A single figure is required: the number of lines in the data below that hold the word "from".

• [Data supplied]:
----------------------------------------

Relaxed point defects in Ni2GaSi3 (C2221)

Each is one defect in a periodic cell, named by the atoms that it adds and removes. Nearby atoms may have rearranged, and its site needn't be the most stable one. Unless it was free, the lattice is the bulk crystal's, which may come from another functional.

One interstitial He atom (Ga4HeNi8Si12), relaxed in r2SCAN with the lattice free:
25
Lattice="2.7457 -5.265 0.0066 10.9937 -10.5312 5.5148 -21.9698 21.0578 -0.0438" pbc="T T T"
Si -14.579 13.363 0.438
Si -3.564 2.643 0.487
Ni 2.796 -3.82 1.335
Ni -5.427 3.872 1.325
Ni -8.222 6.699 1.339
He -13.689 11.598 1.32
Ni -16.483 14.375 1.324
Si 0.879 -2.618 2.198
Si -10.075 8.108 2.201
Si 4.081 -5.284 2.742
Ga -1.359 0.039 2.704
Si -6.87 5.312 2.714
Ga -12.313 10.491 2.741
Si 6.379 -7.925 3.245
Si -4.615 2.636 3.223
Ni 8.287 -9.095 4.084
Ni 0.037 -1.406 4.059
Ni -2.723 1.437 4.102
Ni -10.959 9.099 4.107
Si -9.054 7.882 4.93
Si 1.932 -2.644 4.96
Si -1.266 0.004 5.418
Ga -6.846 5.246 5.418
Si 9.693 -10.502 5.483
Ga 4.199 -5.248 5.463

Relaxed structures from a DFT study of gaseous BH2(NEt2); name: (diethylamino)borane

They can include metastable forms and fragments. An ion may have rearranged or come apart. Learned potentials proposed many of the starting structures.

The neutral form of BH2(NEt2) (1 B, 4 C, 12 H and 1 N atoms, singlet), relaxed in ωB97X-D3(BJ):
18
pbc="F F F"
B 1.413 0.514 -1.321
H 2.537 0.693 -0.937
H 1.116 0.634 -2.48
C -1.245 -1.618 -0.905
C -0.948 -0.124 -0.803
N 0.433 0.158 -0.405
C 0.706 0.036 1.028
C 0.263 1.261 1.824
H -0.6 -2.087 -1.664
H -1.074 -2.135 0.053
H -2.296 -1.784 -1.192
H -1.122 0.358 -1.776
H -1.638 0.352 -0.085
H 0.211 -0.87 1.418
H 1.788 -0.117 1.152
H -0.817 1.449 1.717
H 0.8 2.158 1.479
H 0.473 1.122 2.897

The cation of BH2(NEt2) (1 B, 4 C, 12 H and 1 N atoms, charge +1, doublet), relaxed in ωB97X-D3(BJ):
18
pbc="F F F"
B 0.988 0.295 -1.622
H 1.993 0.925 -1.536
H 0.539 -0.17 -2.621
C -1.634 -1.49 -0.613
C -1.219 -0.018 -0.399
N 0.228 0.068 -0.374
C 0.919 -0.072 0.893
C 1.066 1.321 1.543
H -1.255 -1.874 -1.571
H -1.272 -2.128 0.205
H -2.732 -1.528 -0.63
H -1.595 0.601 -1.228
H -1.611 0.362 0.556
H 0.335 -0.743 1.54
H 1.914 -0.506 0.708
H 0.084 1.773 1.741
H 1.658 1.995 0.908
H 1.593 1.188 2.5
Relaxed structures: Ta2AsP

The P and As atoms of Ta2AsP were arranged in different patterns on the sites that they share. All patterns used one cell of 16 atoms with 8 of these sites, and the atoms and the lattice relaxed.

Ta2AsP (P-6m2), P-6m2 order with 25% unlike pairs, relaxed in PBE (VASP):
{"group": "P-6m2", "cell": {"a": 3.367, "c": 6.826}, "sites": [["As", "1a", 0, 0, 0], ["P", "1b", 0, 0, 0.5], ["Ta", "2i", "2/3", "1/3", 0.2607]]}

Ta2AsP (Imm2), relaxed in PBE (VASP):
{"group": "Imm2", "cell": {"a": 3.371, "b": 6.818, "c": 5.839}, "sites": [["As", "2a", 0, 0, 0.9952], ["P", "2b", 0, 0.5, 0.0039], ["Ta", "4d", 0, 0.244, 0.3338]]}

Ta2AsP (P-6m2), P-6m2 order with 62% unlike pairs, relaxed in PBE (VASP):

----------------------------------------

• [Finished exercise]: 2